The film opens with lifelong friends Matthias (Gabriel D’Almeida Freitas), a clean-cut middle-class guy, and Maxime (Dolan), a working-class guy with a large facial birthmark, stopped at a traffic light. Maxime looks up at a billboard ad displaying a pastoral photo of a stereotypical white nuclear family and and the tagline “our daily bread.”

They are en route to their friend Rivette’s (Pier-Luc Funk) cottage to hang with friends, mostly dudes. Rivette’s younger Gen Z sister Erika (Camille Felton), is in the mix, and she ropes Matthias and Maxime into making out with each other for an “impressionist and expressionist” short film she is making.

Erika’s generous and unashamed use of English slang is the subject of ridicule during a hyperactive hang-out scene full of overlapping bravado, one-upmanship, grammar jokes and, in a big wink to the audience, a Denys Arcand reference.

The guys dismiss Erika as a “bimbo,” but she is unfazed and plugs ahead with her film. Ahead of the makeout sesh, which Dolan doesn’t show, she explains in a reassuring pep talk that sexual fluidity is now the order of the day, so there’s no reason to be self-conscious.

When the cottage weekend ends, Maxime prepares to leave for an extended trip to Melbourne while fighting with his mean, alcoholic mother (Anne Dorval, nasty as hell). Meanwhile, Matthias returns to his corporate job, which involves showing a flirty Anglo bro from Toronto (Harris Dickinson, sexy as hell) around Montreal. Each grows withdrawn and it becomes apparent their brief physical intimacy, coupled with Maxime’s imminent departure, has caused unspoken quarter-life crises that permeate their close relationships in the lead-up to Maxime’s goodbye parties.

Matthias & Maxime is a solid rebound for Dolan in the wake of his obnoxiously self-righteous English-language debut, The Death And Life Of John F. Donovan.

For the first 90 minutes, the film unfolds as if liberated from narrative. Instead, the focus is on the intensity of feeling and the raucous friend-group dynamic. Dolan, working again with DP André Turpin, fluidly shifts perspective on the action to create a loud-quiet style that references and tempers his maximalist past in interesting ways.

As if taking cues from Erika’s impressionist-expressionist mashup, Dolan gives us intense subjectivity in contemplative moments, including a solo swimming sequence that slips into full abstraction. Then he zooms out in talky scenes packed with flamboyant characters. None of the cast is wasted in these ensemble scenes, though Dolan has a tendency to reduce women characters – young and old – to dull caricature.

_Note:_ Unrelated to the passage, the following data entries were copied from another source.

Simulation summary

HSE06+D3(BJ) run on TiSnS2Se2 [No. 6] finished: formation enthalpy = -0.90 eV/atom
DFT-PBEsol run on GeSi5 [No. 119] finished: frequency of the lowest Γ-point optical mode (negative values denote imaginary frequencies) = 107.9 cm-1, mean phonon thermal conductivity κ_ph at a temperature of 300 K = 53.79 W/mK, lattice contribution to the thermal conductivity normal to the c axis at 300 K = 57.93 W/mK, average lattice thermal conductivity of the isotopically pure crystal at 300 K = 58.78 W/mK
DFT-PBEsol run on AlGaSe3 [No. 9] finished: incompressibility = 25 GPa
DFT-r2SCAN run on Cu2GeS3 [No. 44], +2.4% [001] uniaxial strain, lateral dimensions fixed (remark: without LO-TO splitting) finished: top zone-centre optical mode = 387 cm-1
HSE06+D3(BJ) run on HfZrTiS6 [Cm] (remark: doubtful) finished: electron effective mass m* = 0.64 m_0
PBEsol+D3(BJ)-ATM run on KNaYScTe4 [No. 10] finished: hole eff. mass (directional harmonic avg.) = 0.273 m_0, Voigt–Reuss–Hill shear modulus = 21.51 GPa, modulus of elasticity (Hill average) = 53.94 GPa, maximum zone-centre vibrational frequency of the computational cell = 224.5 cm-1, mixing energy relative to K2YScTe4 and Na2YScTe4 in the P2/m structure = 23.97 meV per atom, isotropic Poisson ratio (VRH) = 0.254
SevenNet-0 (machine-learned potential) run on CuAl4GaO8 [No. 160] finished: frequency of the lowest Γ-point optical mode (negative values denote imaginary frequencies) = 121.5 cm-1
AM05 run on CrCo5 [No. 65] (remark: doubtful) finished: calculated energy band gap = 0.00 eV
HISS+SOC run on Cu2CdSnSTe3 [No. 8], at a pressure of 0.5 GPa finished: calculated smallest direct gap = 1.070 eV
DFT-PBEsol run on Pd2In3 [No. 164], under uniaxial strain of -1.2% in the [0001] direction finished: average volume per atom = 19.6 Å³ per atom
rev-vdW-DF2 run on ZrTiTe4Br4 [No. 5] finished: calculated smallest direct gap = 0.209 eV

The film’s lively debates seem designed to reflect the particular nuances of generational change in Quebec (the province’s headline-grabbing racism is vaguely suggested via the boomer characters who bring up race in cursory ways) and echo Dolan’s primary concern: the way heteronormativity limits how men think about love and friendship. All the chest-puffing jockeying and sardonic dialogue serve to emphasize what is unsaid as Matthias and Maxime seem to avoid one another – until they can’t. They will clearly miss each other when Maxime leaves, but do they love each other? If so, in what way?

In key moments, Dolan charts the progression of the central relationship through window frames, evoking the claustrophobia of his past experiments (notably Mommy) with aspect ratios. This visual repetition comes to a head in an arresting and satisfying climactic shot that suggests emotional progression, but perhaps not the answer the characters are looking for.

The final 20-odd minutes slip into more predictable paces, though the director keeps viewers on their toes with a long take of Maxime spelling out his email address in painfully bad English and blasting a choice Britney Spears track in a strip-club scene.

Men who struggle to be vulnerable is a big theme in cinema lately (Ad Astra being a major example), but Matthias & Maxime goes deeper than most – even if it fumbles, albeit fittingly, toward its conclusion.